→ Your goal
In the forum thread on heat sinks and thermal compound, what was the absolute maximum junction temperature of the Infiniband switch from Agilent?

A good newbie starter is GC Electronics P/N 10-8109 Zinc Oxide and
Silicone-based Heat Sink Compound.

The OP hasn't got an IC that you can screw / bolt to, so the above is
irrelevant.

Most likely they need some thermal epoxy.

Since the OP doesn't even know the package dissipation there's very little
help that can be offered.

Either the Op gives some relevant info or shuts up.

Graham
 
P

Pooh Bear

Jan 1, 1970
0
k said:
For instance, this package is .013*.013*.114 m in size.

13mm x 13mm x 114mm ?

What package is that ?
junction temp no
higher than 100C,

Unusual spec. Normally it's 125C or 150C. It would help if you told us what
the IC actually is.
case temp no higher than 60C.

Irrelevant. The difference between case temp and junction temp is set by the
junction-to-case thermal resistance. The junction temp is the one to target (
case temp is not important ).
Need to dissipate 5W.

You'll need to specify the max operating ambient temp too.

Graham
 
P

PeteS

Jan 1, 1970
0
Pooh said:
13mm x 13mm x 114mm ?

What package is that ?


Unusual spec. Normally it's 125C or 150C. It would help if you told us what
the IC actually is.

I worked with an Infiniband switch from Agilent that had an absolute
max junction temp of 110C (but it quit operating properly at 100C
anyway). That was a fair sized device (about 28mm x 28mm square)
flipchip, so junction to case/heatsink thermal resistance was almost 0.
Had a big heatsink on it as it dissipated about 18W, 12 of them inside
a 1U enclsure, so managing even the ambient temp was painful.
Obviously, that system had fans.

Irrelevant. The difference between case temp and junction temp is set by the
junction-to-case thermal resistance. The junction temp is the one to target (
case temp is not important ).


You'll need to specify the max operating ambient temp too.

Graham

I agree that without knowing the device for junction to case thermal
resistance and ambient, the OP will have an impossible time designing
heat management for it.

Cheers

PeteS
 
C

Chris

Jan 1, 1970
0
the integrated circuit. I'm working on a contract/extern basis for a
well-known company that makes oscilloscopes and data probes. They are
planning for the future with this R&D project- currently, their DAQ
devices need to be able to dissipate about a Watt of heat. My assignment
is to design a thermal management system that can dissipate 5W of heat
in a quite small package (no larger than current data probes). I have a
solution and design that will work, I need now to concentrate on test
and build and retest; thermal compound is part of this thermal
management equation and it's probably the part that I know least about,
material-wise. I've done lots of reading...not only does this have to
work but it has to be (reasonably) economical to manufacture. I've so
far optimized the size and type of heatsink, figured out the rest of the
management package, and need now to find a really good thermal compound
that's not horribly expensive.
regards,
karinne

Oh. Homework. Should've said so. Try sci.electronics.design.

Good luck
Chris
 
P

Pooh Bear

Jan 1, 1970
0
k said:
I've so
far optimized the size and type of heatsink,

How can you do that without even knowing the ambient temperature ? Have you
made one and measured its thermal resistance ?

→ Supplied information
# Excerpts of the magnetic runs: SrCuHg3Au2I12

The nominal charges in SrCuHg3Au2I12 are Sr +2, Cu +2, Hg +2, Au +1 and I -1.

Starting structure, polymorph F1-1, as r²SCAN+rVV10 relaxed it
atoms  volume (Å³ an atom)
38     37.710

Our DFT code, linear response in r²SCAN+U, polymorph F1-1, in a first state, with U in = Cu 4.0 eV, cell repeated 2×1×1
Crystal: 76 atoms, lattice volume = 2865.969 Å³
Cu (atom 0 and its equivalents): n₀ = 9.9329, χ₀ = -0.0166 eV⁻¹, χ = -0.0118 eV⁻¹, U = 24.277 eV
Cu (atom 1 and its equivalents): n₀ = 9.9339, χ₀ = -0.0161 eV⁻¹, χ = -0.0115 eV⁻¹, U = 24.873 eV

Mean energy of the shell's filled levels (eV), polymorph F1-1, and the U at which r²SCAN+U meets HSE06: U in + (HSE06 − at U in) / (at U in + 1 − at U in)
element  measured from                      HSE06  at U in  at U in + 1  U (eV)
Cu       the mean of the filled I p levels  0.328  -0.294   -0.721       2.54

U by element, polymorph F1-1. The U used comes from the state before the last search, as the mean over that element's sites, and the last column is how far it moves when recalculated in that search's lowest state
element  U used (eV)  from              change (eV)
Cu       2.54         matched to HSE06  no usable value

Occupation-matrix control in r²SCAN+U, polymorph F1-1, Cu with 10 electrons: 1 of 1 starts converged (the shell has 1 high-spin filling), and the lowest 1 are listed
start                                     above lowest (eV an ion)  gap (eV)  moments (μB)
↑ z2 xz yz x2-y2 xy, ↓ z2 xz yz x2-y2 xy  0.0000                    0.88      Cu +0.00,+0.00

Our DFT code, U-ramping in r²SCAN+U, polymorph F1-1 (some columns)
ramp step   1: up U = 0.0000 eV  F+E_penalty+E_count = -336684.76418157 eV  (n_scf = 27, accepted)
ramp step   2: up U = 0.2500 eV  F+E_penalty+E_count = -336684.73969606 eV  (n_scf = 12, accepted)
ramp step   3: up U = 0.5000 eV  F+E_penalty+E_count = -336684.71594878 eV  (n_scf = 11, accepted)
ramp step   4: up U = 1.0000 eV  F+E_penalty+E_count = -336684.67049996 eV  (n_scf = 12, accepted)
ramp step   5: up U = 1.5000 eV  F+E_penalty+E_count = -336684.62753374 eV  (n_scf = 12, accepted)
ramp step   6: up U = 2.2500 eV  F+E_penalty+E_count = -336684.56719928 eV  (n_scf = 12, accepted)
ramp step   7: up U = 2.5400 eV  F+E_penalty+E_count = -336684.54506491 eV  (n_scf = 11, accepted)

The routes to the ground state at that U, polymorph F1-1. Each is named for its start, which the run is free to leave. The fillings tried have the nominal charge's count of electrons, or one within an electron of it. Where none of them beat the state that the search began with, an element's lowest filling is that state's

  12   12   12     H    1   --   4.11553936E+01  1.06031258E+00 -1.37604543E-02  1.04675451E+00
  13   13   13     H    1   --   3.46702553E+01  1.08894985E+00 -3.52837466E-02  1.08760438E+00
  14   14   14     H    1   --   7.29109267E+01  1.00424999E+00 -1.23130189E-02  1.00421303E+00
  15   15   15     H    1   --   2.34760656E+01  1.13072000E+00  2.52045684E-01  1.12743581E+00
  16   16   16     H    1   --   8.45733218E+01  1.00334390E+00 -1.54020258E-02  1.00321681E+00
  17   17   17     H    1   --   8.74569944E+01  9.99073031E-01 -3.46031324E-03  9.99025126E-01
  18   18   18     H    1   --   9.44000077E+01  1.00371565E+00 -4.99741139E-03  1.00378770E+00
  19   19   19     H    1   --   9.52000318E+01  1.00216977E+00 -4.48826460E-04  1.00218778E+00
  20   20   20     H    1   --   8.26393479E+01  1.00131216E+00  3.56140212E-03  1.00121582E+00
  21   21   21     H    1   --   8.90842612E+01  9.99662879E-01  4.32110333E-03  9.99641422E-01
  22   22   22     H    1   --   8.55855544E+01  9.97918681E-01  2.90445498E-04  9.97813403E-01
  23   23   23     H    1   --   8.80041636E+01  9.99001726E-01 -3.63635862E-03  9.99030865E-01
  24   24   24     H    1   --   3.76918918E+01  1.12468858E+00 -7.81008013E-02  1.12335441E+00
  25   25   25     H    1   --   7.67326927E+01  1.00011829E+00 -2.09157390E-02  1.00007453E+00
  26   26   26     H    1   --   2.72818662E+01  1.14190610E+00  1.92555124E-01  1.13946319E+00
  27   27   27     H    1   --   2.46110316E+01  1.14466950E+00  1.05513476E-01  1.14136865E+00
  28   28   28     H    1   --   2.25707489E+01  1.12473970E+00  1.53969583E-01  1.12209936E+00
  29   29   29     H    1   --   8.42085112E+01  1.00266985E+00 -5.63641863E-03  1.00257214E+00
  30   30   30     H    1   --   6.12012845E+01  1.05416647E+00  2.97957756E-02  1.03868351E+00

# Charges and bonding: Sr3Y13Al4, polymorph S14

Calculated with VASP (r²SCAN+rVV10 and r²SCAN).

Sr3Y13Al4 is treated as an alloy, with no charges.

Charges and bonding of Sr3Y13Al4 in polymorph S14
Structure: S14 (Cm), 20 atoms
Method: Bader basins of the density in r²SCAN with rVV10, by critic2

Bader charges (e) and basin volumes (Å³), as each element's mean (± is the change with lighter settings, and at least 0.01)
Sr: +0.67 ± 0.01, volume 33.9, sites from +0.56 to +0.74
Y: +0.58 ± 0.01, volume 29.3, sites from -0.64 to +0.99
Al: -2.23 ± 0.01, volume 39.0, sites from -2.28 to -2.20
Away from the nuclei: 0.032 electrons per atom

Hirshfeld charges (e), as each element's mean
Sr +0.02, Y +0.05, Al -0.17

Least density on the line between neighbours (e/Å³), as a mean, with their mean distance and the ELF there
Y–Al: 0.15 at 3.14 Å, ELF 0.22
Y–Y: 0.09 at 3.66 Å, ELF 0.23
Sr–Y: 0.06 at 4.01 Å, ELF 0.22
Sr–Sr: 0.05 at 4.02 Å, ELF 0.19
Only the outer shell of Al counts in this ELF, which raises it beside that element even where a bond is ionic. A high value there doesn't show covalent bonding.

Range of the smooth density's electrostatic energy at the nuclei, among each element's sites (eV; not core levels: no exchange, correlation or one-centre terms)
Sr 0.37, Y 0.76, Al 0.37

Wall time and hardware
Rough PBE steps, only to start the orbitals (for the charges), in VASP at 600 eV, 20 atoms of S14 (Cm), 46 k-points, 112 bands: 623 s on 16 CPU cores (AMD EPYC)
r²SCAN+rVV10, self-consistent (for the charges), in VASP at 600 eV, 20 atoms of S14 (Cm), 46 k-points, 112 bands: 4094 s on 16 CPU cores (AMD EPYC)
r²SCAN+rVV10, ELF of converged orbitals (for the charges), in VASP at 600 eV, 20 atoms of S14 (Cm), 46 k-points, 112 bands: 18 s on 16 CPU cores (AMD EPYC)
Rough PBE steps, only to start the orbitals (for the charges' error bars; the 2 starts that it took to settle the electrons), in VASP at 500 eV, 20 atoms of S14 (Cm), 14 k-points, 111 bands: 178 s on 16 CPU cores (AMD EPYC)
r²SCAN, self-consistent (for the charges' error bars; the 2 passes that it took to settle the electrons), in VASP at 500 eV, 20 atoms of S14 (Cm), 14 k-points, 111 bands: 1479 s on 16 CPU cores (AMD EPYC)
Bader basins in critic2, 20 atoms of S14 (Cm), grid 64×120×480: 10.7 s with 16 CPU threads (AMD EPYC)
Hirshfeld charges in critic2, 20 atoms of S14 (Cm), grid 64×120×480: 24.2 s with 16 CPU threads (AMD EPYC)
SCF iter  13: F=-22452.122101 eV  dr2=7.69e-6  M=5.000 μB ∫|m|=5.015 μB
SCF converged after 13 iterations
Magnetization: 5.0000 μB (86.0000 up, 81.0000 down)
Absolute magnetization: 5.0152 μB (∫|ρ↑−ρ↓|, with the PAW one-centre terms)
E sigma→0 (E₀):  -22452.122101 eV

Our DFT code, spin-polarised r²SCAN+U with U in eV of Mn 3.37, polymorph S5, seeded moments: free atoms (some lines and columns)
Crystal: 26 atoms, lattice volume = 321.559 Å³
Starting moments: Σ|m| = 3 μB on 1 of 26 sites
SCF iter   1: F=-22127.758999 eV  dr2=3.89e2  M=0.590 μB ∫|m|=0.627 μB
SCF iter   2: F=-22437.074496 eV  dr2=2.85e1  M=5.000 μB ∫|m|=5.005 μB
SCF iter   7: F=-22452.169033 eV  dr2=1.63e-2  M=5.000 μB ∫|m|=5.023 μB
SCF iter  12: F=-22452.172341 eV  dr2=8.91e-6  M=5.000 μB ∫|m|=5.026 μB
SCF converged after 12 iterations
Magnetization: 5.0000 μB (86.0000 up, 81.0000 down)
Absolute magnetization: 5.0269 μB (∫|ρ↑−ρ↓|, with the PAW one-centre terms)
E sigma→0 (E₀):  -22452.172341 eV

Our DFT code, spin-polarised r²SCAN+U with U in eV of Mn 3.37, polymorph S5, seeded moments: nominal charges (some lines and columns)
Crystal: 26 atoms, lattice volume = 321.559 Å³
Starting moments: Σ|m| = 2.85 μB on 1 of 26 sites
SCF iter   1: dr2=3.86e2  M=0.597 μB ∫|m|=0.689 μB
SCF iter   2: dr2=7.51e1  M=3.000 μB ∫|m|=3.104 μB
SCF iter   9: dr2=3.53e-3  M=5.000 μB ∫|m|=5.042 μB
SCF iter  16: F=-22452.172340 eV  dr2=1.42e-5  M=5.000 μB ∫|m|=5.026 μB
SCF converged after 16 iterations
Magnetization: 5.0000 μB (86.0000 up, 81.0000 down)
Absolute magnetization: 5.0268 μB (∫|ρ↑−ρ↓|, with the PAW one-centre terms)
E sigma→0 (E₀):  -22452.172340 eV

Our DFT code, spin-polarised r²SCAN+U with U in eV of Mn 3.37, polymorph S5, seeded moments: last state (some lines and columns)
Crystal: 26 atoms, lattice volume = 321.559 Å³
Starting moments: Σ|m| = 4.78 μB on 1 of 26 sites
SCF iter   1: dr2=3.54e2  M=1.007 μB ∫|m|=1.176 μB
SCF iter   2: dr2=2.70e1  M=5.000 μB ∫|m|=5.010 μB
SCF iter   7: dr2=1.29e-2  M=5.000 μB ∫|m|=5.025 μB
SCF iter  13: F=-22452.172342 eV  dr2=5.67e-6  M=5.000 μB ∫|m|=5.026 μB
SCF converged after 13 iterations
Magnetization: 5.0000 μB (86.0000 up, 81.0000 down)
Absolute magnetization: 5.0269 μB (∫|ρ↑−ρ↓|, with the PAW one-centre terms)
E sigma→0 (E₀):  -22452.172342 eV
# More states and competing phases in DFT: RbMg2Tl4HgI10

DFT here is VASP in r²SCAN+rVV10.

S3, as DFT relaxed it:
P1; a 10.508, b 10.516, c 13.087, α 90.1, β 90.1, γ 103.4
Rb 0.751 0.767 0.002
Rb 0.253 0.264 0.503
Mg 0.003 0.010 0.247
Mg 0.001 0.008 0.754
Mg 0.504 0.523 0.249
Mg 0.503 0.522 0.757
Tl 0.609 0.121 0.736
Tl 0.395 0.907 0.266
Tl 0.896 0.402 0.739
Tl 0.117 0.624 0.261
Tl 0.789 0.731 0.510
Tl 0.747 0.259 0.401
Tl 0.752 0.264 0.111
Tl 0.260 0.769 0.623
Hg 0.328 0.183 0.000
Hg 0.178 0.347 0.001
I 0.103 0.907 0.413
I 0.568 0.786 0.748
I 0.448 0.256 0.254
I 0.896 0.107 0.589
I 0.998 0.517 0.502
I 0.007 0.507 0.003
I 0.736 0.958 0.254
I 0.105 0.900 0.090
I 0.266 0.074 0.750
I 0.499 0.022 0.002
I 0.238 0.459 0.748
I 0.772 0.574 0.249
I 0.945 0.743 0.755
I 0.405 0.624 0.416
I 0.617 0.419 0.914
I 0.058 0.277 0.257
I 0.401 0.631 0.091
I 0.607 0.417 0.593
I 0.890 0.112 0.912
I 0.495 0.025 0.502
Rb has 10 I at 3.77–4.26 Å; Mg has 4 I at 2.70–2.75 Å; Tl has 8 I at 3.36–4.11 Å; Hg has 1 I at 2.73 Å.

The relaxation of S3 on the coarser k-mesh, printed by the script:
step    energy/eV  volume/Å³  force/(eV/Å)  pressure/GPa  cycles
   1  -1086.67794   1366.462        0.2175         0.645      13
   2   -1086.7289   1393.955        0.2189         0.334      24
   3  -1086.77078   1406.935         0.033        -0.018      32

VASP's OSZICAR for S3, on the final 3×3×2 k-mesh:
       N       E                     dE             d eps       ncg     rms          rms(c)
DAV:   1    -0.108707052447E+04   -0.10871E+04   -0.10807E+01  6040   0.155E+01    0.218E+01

→ Answer to the exercise
110C